Theodore McKean (1829-1897)

L. Tom Perry Special Collections is pleased to announce the availability of a new digitized collection: Theodore McKean family record book (MSS SC 1990). This item is a handwritten record book that documents the genealogy of the McKean family. It also includes a short autobiography of Theodore McKean. He describes his youth, his conversion to the Mormon faith, and his various business affairs.

The LDS Church History Library also holds papers related to Theodore McKean, all of which have also been digitized.

Theodore McKean (1829-1897) was a Mormon businessman, politician, and militia leader who lived in Salt Lake City, Utah. McKean was born on October 26, 1829, in Ocean Township, New Jersey, to Washington McKean and Margaret Wallin Ivins. On April 12, 1847, he married Mary Page Gulick, and together they had eight children. On November 27, 1851, he was baptized into the Church of Jesus Christ of Latter-day Saints.

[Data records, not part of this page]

First-principles data

| Compound | Space group | System | Method | Remark | Result |
|---|---|---|---|---|---|
| monoclinic ordered In0.25Ga0.75N | No. 8 | - | r2SCAN | signs depend on the cell's orientation | piezoelectric tensor component e31 0.52 C m⁻²; piezoelectric tensor component e32 -0.37 C m⁻²; piezoelectric tensor component e33 -0.08 C m⁻²; piezoelectric tensor component e35 -0.05 C m⁻² |
| AlB2-type magnesium diboride | No. 191 | CB electrons | HSE06+SOC | - | Seebeck coefficient α for a doping density of 1e+18/cm³ at 600 K 5 uV/K; Seebeck coefficient α for a doping density of 1e+19/cm³ at 600 K 5 uV/K; Seebeck coefficient α for a doping density of 1e+20/cm³ at 600 K 5 uV/K; Seebeck coefficient α for a doping density of 1e+21/cm³ at 600 K 6 uV/K |
| Mn2ZrS4 | P4122 | - | r2SCAN | - | phonon cut-off frequency ν_max 378 cm⁻¹; highest zone-centre LO frequency 377 cm⁻¹; mean phonon frequency 197 cm⁻¹; Debye temperature from the mean phonon frequency 377 K; largest phonon band gap 0 cm⁻¹; vibrational energy at 0 K 36.6 meV per atom |
| monoclinic SrSnS2 | No. 14 | holes | r²SCAN+SOC | - | max. power factor/τ (T = 300 K) 6.5 ×10¹⁰ W/(m K² s); max. power factor/τ (T = 600 K) 18 ×10¹⁰ W/(m K² s); max. power factor/τ (T = 900 K) 31 ×10¹⁰ W/(m K² s) |
| trigonal NiInGaF6 | No. 149 | - | r²SCAN+U | - | vibrational Helmholtz free energy at 50 K 47 meV per atom; vibrational Helmholtz free energy at 100 K 44 meV per atom; vibrational Helmholtz free energy at 200 K 28 meV per atom; vibrational Helmholtz free energy at 298 K 4 meV per atom; vibrational Helmholtz free energy at 600 K -111 meV per atom; vibrational Helmholtz free energy at 1000 K -320 meV per atom |
| monoclinic Ag2HgSnTeS3 | No. 8 | - | HSE06+SOC | - | S_undoped(600 K) -348 uV/K; S_undoped(900 K) -234 uV/K |
| NdSbO4 | P21/c | - | r2SCAN | - | 1D u_rms(Nd) at 0 K 0.032 angstrom; 1D u_rms(Sb) at 0 K 0.028 angstrom; 1D u_rms(O) at 0 K 0.056 angstrom |
| Ge3O4 | P42/mbc | at 300 K | r2SCAN | - | frequency below which phonons contribute 50% of κL in 100 nm grains 66 cm⁻¹; frequency below which phonons contribute 90% of κL in 100 nm grains 276 cm⁻¹ |
| Ag2MnGeTe4 | I-42m | - | r²SCAN+rVV10 | - | average volume per atom 30.8 Å^3/atom |
| SrCuScSe2S | Cmcm | electrons | r²SCAN+SOC | The undoped crystal's own electrons and holes change the coefficient by 10 μV/K or more up to 10¹⁸ per cm³ at 900 K, and the second set's often at heavier doping and lower temperature too. Those values hang on the gap, and on giving electrons and holes the same relaxation time. r2SCAN usually makes a gap too narrow. HSE06 gives these bands a gap of 1.57 eV | Seebeck coefficient α for a doping density of 1e+18/cm³ at 600 K -550 uV/K; Seebeck coefficient α for a doping density of 1e+19/cm³ at 600 K -354 uV/K; Seebeck coefficient α for a doping density of 1e+20/cm³ at 600 K -173 uV/K; Seebeck coefficient α for a doping density of 1e+21/cm³ at 600 K -63 uV/K |
| thortveitite-type scandium pyrogermanate | - | CB electrons | r²SCAN+SOC | - | (PF/τ)_max (300 K, abs(S) ≥ 100 μV/K) 8.4 ×10¹⁰ W/(m K² s) |
| zinc-blende beryllium polonide | - | - | r2SCAN | signs depend on the cell's orientation | linear EO (Pockels) coefficient r41 0.91 pm/V |
| tetragonal MgInAlTe4 | No. 82 | - | r²SCAN and r²SCAN+rVV10 | signs depend on the cell's orientation | electronic contribution to the Pockels coefficient r63 -3.96 pm/V; electronic contribution to the Pockels coefficient r41 -3.91 pm/V; electronic contribution to the Pockels coefficient r13 1.37 pm/V; electronic contribution to the Pockels coefficient r51 1.35 pm/V |
| orthorhombic Ag2SnGeS4 | No. 31 | - | r2SCAN | - | average on-site force constant of Ag 39 N/m; average on-site force constant of Sn 76 N/m; average on-site force constant of Ge 239 N/m; average on-site force constant of S 118 N/m |
| orthorhombic dinickel germanide | - | - | r2SCAN | - | 1D u_rms(Ni) at 0 K 0.044 angstrom; 1D u_rms(Ge) at 0 K 0.040 angstrom |
| monoclinic Ca3ZnCoO6 | No. 15 | - | r²SCAN+U and HSE06 | - | frequency of the strongest IR mode 529 cm⁻¹; intensity of the strongest IR band 1131 km/mol; total infrared absorption intensity 7824 km/mol; ωLO,max 680 cm⁻¹ |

In 1853, Theodore traveled alone in the Anthony Ivins Company to Utah. In 1857, he returned to New Jersey to pick up his family and bring them to Utah. Theodore and Margaret began their journey across the plains on June 1 at Westport, Missouri, in a mule-drawn carriage. Theodore was named a captain of a single-family company, consisting of his wife and three children: Sarah (8), Mary (5), and Theodore (1). The McKean’s arrived in Utah on July 22, 1857, settling in Salt Lake City.  In Salt Lake City, McKean was a businessman and served as a Utah territorial marshal, city councilman, and counselor in the bishopric in the Salt Lake City Sixteenth Ward.

In 1869, Theodore was called on a proselytizing mission to the United States. On May 11, 1875, he took a second wife, Elizabeth Ann Emery, and together they had 14 children. That October, Theodore was called on another mission to the Southern States. In July 1891, at the age of 61, he was called once again on a mission to the British Mission.

Theodore McKean passed away in Salt Lake City, Utah, on July 9, 1897.